The Brazilian miner Vale and Shandong Shipping Corporation have concluded a charter agreement for new Guaibamax grade vessels, powered by ethanol, with first unit to be delivered in 2029.
According to Vale, the agreement is an unprecedented milestone for global iron ore transportation, as it is the first time in maritime industry that ethanol will be adopted as the primary fuel on a transoceanic vessel.
With the potential to reduce carbon emissions by approximately 90 percent, compared with the usual heavy fuel oil, the initiative reinforces Vale's commitment to reducing its carbon emissions in the value chain and promoting decarbonization in the maritime sector, in line with ongoing discussions at the International Maritime Organization (IMO).
The agreement between Vale and Shandong includes 25-year contracts for the construction of two ships, with an option for more vessels.
The adoption of these second-generation Guaibamax vessels, which are 340 meters long and have a capacity of 325,000 metric tons, is part of Vale’s multi-fuel strategy.
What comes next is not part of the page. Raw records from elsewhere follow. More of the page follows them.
DFT results

[Boltzmann equation in the hybrid HSE06] MgNi₂F₆ (P3̄1m), temperature: 300 (remark: without scattering by spins): orientationally averaged κ_ph at T = 300 K from the BTE with HSE06 force constants = 9.41 W/m·K, smallest eigenvalue of κ_lat (HSE06, phonon BTE, T = 300 K) = 7.93 W/m·K, ratio of largest to smallest principal lattice thermal conductivity at 300 K from the phonon Boltzmann equation at the HSE06 level = 1.28
[Boltzmann equation in the hybrid HSE06] CeTh₃O₈ (R3̄m), temperature: 300: orientationally averaged κ_ph at T = 300 K from the BTE with HSE06 force constants = 9.24 W/m·K, smallest eigenvalue of κ_lat (HSE06, phonon BTE, T = 300 K) = 8.93 W/m·K, ratio of largest to smallest principal lattice thermal conductivity at 300 K from the phonon Boltzmann equation at the HSE06 level = 1.05, mean frequency-normalised phonon linewidth at 300 K from HSE06 Boltzmann transport = 2.40 %, coherence fraction κ_C/κ_L at 300 K (HSE06, BTE) = 9.92 %
[Boltzmann equation in the hybrid HSE06] AgCdInSe₃ (Cm), temperature: 300: orientationally averaged κ_ph at T = 300 K from the BTE with HSE06 force constants = 1.94 W/m·K, smallest eigenvalue of κ_lat (HSE06, phonon BTE, T = 300 K) = 1.79 W/m·K, ratio of largest to smallest principal lattice thermal conductivity at 300 K from the phonon Boltzmann equation at the HSE06 level = 1.17, mean frequency-normalised phonon linewidth at 300 K from HSE06 Boltzmann transport = 4.42 %, coherence fraction κ_C/κ_L at 300 K (HSE06, BTE) = 4.41 %
[Boltzmann equation in the hybrid HSE06] Cr₂SnTeO₈ (Cmmm), temperature: 300 (remark: without scattering by spins): orientationally averaged κ_ph at T = 300 K from the BTE with HSE06 force constants = 37.55 W/m·K, smallest eigenvalue of κ_lat (HSE06, phonon BTE, T = 300 K) = 26.38 W/m·K, ratio of largest to smallest principal lattice thermal conductivity at 300 K from the phonon Boltzmann equation at the HSE06 level = 1.90
[Boltzmann equation in the hybrid HSE06] ZrVF₆ (Fm3̄m), temperature: 300 (remark: without scattering by spins): orientationally averaged κ_ph at T = 300 K from the BTE with HSE06 force constants = 4.91 W/m·K, smallest eigenvalue of κ_lat (HSE06, phonon BTE, T = 300 K) = 4.91 W/m·K, ratio of largest to smallest principal lattice thermal conductivity at 300 K from the phonon Boltzmann equation at the HSE06 level = 1.00
[Boltzmann equation in the hybrid HSE06] Ba₂ZnSb₂ (Ibam), temperature: 300: orientationally averaged κ_ph at T = 300 K from the BTE with HSE06 force constants = 1.34 W/m·K, smallest eigenvalue of κ_lat (HSE06, phonon BTE, T = 300 K) = 1.12 W/m·K, ratio of largest to smallest principal lattice thermal conductivity at 300 K from the phonon Boltzmann equation at the HSE06 level = 1.38, mean frequency-normalised phonon linewidth at 300 K from HSE06 Boltzmann transport = 1.99 %, coherence fraction κ_C/κ_L at 300 K (HSE06, BTE) = 7.40 %
[Boltzmann equation in the hybrid HSE06] CuBe₂GaTe₄ (I4̄2m), temperature: 300: orientationally averaged κ_ph at T = 300 K from the BTE with HSE06 force constants = 18.71 W/m·K, smallest eigenvalue of κ_lat (HSE06, phonon BTE, T = 300 K) = 16.90 W/m·K, ratio of largest to smallest principal lattice thermal conductivity at 300 K from the phonon Boltzmann equation at the HSE06 level = 1.16, mean frequency-normalised phonon linewidth at 300 K from HSE06 Boltzmann transport = 0.70 %, coherence fraction κ_C/κ_L at 300 K (HSE06, BTE) = 0.41 %
[Boltzmann equation in the hybrid HSE06] NiPtF₆ (R3̄), temperature: 300 (remark: without scattering by spins): orientationally averaged κ_ph at T = 300 K from the BTE with HSE06 force constants = 9.57 W/m·K, smallest eigenvalue of κ_lat (HSE06, phonon BTE, T = 300 K) = 8.29 W/m·K, ratio of largest to smallest principal lattice thermal conductivity at 300 K from the phonon Boltzmann equation at the HSE06 level = 1.46
[Boltzmann equation in the hybrid HSE06] Ag2CdSnSe3S (Pc), temperature: 300: orientationally averaged κ_ph at T = 300 K from the BTE with HSE06 force constants = 1.01 W/m·K, smallest eigenvalue of κ_lat (HSE06, phonon BTE, T = 300 K) = 0.94 W/m·K, ratio of largest to smallest principal lattice thermal conductivity at 300 K from the phonon Boltzmann equation at the HSE06 level = 1.18, mean frequency-normalised phonon linewidth at 300 K from HSE06 Boltzmann transport = 5.82 %, coherence fraction κ_C/κ_L at 300 K (HSE06, BTE) = 10.48 %
[Boltzmann equation in the hybrid HSE06] zinc-blende beryllium selenide (F4̄3m), temperature: 300: orientationally averaged κ_ph at T = 300 K from the BTE with HSE06 force constants = 109.45 W/m·K, smallest eigenvalue of κ_lat (HSE06, phonon BTE, T = 300 K) = 109.45 W/m·K, ratio of largest to smallest principal lattice thermal conductivity at 300 K from the phonon Boltzmann equation at the HSE06 level = 1.00, mean frequency-normalised phonon linewidth at 300 K from HSE06 Boltzmann transport = 0.20 %, coherence fraction κ_C/κ_L at 300 K (HSE06, BTE) = 0.00 %
[Boltzmann equation in the hybrid HSE06+D3] AlSiSe3 (R-3), temperature: 300, grain: 20 (remark: relaxed again to a c axis 7% shorter than its try's): orientationally averaged κ_ph at T = 300 K from the BTE with HSE06 force constants = 10.28 W/m·K, smallest eigenvalue of κ_lat (HSE06, phonon BTE, T = 300 K) = 2.44 W/m·K, ratio of largest to smallest principal lattice thermal conductivity at 300 K from the phonon Boltzmann equation at the HSE06 level = 5.83, mean frequency-normalised phonon linewidth at 300 K from HSE06 Boltzmann transport = 1.33 %, coherence fraction κ_C/κ_L at 300 K (HSE06, BTE) = 1.72 %, κ_l,avg (HSE06, T = 300 K, grain size 20 nm) = 3.21 W/m·K
[Boltzmann equation in the hybrid HSE06] monazite-type bismuth orthophosphate, temperature: 300: orientationally averaged κ_ph at T = 300 K from the BTE with HSE06 force constants = 1.22 W/m·K, smallest eigenvalue of κ_lat (HSE06, phonon BTE, T = 300 K) = 1.02 W/m·K, ratio of largest to smallest principal lattice thermal conductivity at 300 K from the phonon Boltzmann equation at the HSE06 level = 1.49, mean frequency-normalised phonon linewidth at 300 K from HSE06 Boltzmann transport = 5.56 %, coherence fraction κ_C/κ_L at 300 K (HSE06, BTE) = 36.65 %
[Boltzmann equation in the hybrid HSE06] monoclinic perovskite bismuth manganese trioxide (C2/c), temperature: 300 (remark: without scattering by spins): orientationally averaged κ_ph at T = 300 K from the BTE with HSE06 force constants = 2.36 W/m·K, smallest eigenvalue of κ_lat (HSE06, phonon BTE, T = 300 K) = 2.00 W/m·K, ratio of largest to smallest principal lattice thermal conductivity at 300 K from the phonon Boltzmann equation at the HSE06 level = 1.49
[Boltzmann equation in the hybrid HSE06+D3] YTeBr (Pmmn), temperature: 300: orientationally averaged κ_ph at T = 300 K from the BTE with HSE06 force constants = 4.03 W/m·K, smallest eigenvalue of κ_lat (HSE06, phonon BTE, T = 300 K) = 1.15 W/m·K, ratio of largest to smallest principal lattice thermal conductivity at 300 K from the phonon Boltzmann equation at the HSE06 level = 4.90, mean frequency-normalised phonon linewidth at 300 K from HSE06 Boltzmann transport = 1.80 %, coherence fraction κ_C/κ_L at 300 K (HSE06, BTE) = 2.00 %
[Boltzmann equation in the hybrid HSE06] AgCuHgGeTe₄ (I4̄), temperature: 300: orientationally averaged κ_ph at T = 300 K from the BTE with HSE06 force constants = 1.37 W/m·K, smallest eigenvalue of κ_lat (HSE06, phonon BTE, T = 300 K) = 1.36 W/m·K, ratio of largest to smallest principal lattice thermal conductivity at 300 K from the phonon Boltzmann equation at the HSE06 level = 1.03, mean relative phonon linewidth at 300 K (HSE06) = 4.2 %, relative coherence contribution to the lattice thermal conductivity at 300 K (HSE06) = 5.60 %
[Boltzmann equation in the hybrid HSE06] ZnInAsSe (Pmn21), temperature: 300, grain: 20: orientationally averaged κ_ph at T = 300 K from the BTE with HSE06 force constants = 10.19 W/m·K, smallest eigenvalue of κ_lat (HSE06, phonon BTE, T = 300 K) = 9.77 W/m·K, ratio of largest to smallest principal lattice thermal conductivity at 300 K from the phonon Boltzmann equation at the HSE06 level = 1.07, mean frequency-normalised phonon linewidth at 300 K from HSE06 Boltzmann transport = 1.16 %, coherence fraction κ_C/κ_L at 300 K (HSE06, BTE) = 0.86 %, κ_l,avg (HSE06, T = 300 K, grain size 20 nm) = 2.36 W/m·K
[Boltzmann equation in the hybrid HSE06] CaCdZn2Se4 (I-42m), temperature: 300: orientationally averaged κ_ph at T = 300 K from the BTE with HSE06 force constants = 3.55 W/m·K, smallest eigenvalue of κ_lat (HSE06, phonon BTE, T = 300 K) = 3.04 W/m·K, ratio of largest to smallest principal lattice thermal conductivity at 300 K from the phonon Boltzmann equation at the HSE06 level = 1.25, mean frequency-normalised phonon linewidth at 300 K from HSE06 Boltzmann transport = 1.56 %, coherence fraction κ_C/κ_L at 300 K (HSE06, BTE) = 3.65 %
[Boltzmann equation in the hybrid HSE06] ScSe₂ (C2/m), temperature: 300: orientationally averaged κ_ph at T = 300 K from the BTE with HSE06 force constants = 5.91 W/m·K, smallest eigenvalue of κ_lat (HSE06, phonon BTE, T = 300 K) = 2.68 W/m·K, ratio of largest to smallest principal lattice thermal conductivity at 300 K from the phonon Boltzmann equation at the HSE06 level = 3.04, mean frequency-normalised phonon linewidth at 300 K from HSE06 Boltzmann transport = 1.54 %, coherence fraction κ_C/κ_L at 300 K (HSE06, BTE) = 2.10 %
[Boltzmann equation in the hybrid HSE06] cupric chromite (CuCr₂O₄) (I4₁/amd), temperature: 300 (remark: without scattering by spins): orientationally averaged κ_ph at T = 300 K from the BTE with HSE06 force constants = 7.12 W/m·K, smallest eigenvalue of κ_lat (HSE06, phonon BTE, T = 300 K) = 6.05 W/m·K, ratio of largest to smallest principal lattice thermal conductivity at 300 K from the phonon Boltzmann equation at the HSE06 level = 1.27
[Boltzmann equation in the hybrid HSE06] CaV2O6 (C2/m), temperature: 300 (remark: relaxed again to an a axis 10% longer than its try's): orientationally averaged κ_ph at T = 300 K from the BTE with HSE06 force constants = 3.57 W/m·K, smallest eigenvalue of κ_lat (HSE06, phonon BTE, T = 300 K) = 1.77 W/m·K, ratio of largest to smallest principal lattice thermal conductivity at 300 K from the phonon Boltzmann equation at the HSE06 level = 3.33, mean frequency-normalised phonon linewidth at 300 K from HSE06 Boltzmann transport = 3.79 %, coherence fraction κ_C/κ_L at 300 K (HSE06, BTE) = 11.73 %
[Boltzmann equation in the hybrid HSE06] Cu2HgGeTe2S2 (C2), temperature: 300: orientationally averaged κ_ph at T = 300 K from the BTE with HSE06 force constants = 1.63 W/m·K, smallest eigenvalue of κ_lat (HSE06, phonon BTE, T = 300 K) = 1.42 W/m·K, ratio of largest to smallest principal lattice thermal conductivity at 300 K from the phonon Boltzmann equation at the HSE06 level = 1.31, mean frequency-normalised phonon linewidth at 300 K from HSE06 Boltzmann transport = 3.17 %, coherence fraction κ_C/κ_L at 300 K (HSE06, BTE) = 4.83 %
[Boltzmann equation in the hybrid HSE06+D3] Sb₂TeSe₂ (R3m), temperature: 300: orientationally averaged κ_ph at T = 300 K from the BTE with HSE06 force constants = 1.43 W/m·K, smallest eigenvalue of κ_lat (HSE06, phonon BTE, T = 300 K) = 0.85 W/m·K, ratio of largest to smallest principal lattice thermal conductivity at 300 K from the phonon Boltzmann equation at the HSE06 level = 2.03, mean frequency-normalised phonon linewidth at 300 K from HSE06 Boltzmann transport = 4.56 %, coherence fraction κ_C/κ_L at 300 K (HSE06, BTE) = 14.82 %
[Boltzmann equation in the hybrid HSE06] chalcopyrite AgGaS2 (I-42d), temperature: 300: orientationally averaged κ_ph at T = 300 K from the BTE with HSE06 force constants = 1.49 W/m·K, smallest eigenvalue of κ_lat (HSE06, phonon BTE, T = 300 K) = 1.37 W/m·K, ratio of largest to smallest principal lattice thermal conductivity at 300 K from the phonon Boltzmann equation at the HSE06 level = 1.12, mean frequency-normalised phonon linewidth at 300 K from HSE06 Boltzmann transport = 3.50 %, coherence fraction κ_C/κ_L at 300 K (HSE06, BTE) = 8.00 %; vs measured: thermal conductivity 0.015 W/(cm K) (chalcopyrite)
[Boltzmann equation in the hybrid HSE06] orthorhombic MgGeN2 (Pna21), temperature: 300: orientationally averaged κ_ph at T = 300 K from the BTE with HSE06 force constants = 66.93 W/m·K, smallest eigenvalue of κ_lat (HSE06, phonon BTE, T = 300 K) = 64.09 W/m·K, ratio of largest to smallest principal lattice thermal conductivity at 300 K from the phonon Boltzmann equation at the HSE06 level = 1.08, mean frequency-normalised phonon linewidth at 300 K from HSE06 Boltzmann transport = 0.40 %, coherence fraction κ_C/κ_L at 300 K (HSE06, BTE) = 0.00 %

In addition to ethanol, these vessels will be able to use methanol and heavy oil, while the design also allows for conversion to liquefied natural gas (LNG) or ammonia.
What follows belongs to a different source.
According to r2SCAN, Pd5Cu2In (I4/mmm, tetragonal) has a ΔEf of -0.25 eV/atom.
At the r2SCAN level, La4PdGa (C2/c, monoclinic) shows a stiffness coefficient c11 of 66.0 GPa, a stiffness coefficient c12 of 21.4 GPa, a stiffness coefficient c13 of 20.4 GPa, a stiffness coefficient c22 of 52.1 GPa, a stiffness coefficient c23 of 24.7 GPa and a stiffness coefficient c33 of 58.2 GPa.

Considering the complete fuel cycle from well to propeller (well-to-wake), so-called “second generation ethanol” can represent a reduction of approximately 90% in carbon emissions compared with heavy oil.
In addition to maritime transportation, Vale's adoption of ethanol in logistics includes tests in trucks during operations and in locomotives on the Vitória-Minas Railway (EFVM).
Since 2020, Vale has invested approximately $1.4 billion to reduce its Scope 1, 2, and 3 emissions. The company has committed to reducing Scope 3 emissions by 15 percent by 2035, related to the value chain, which includes most emissions from maritime transportation, depending on the type of contract.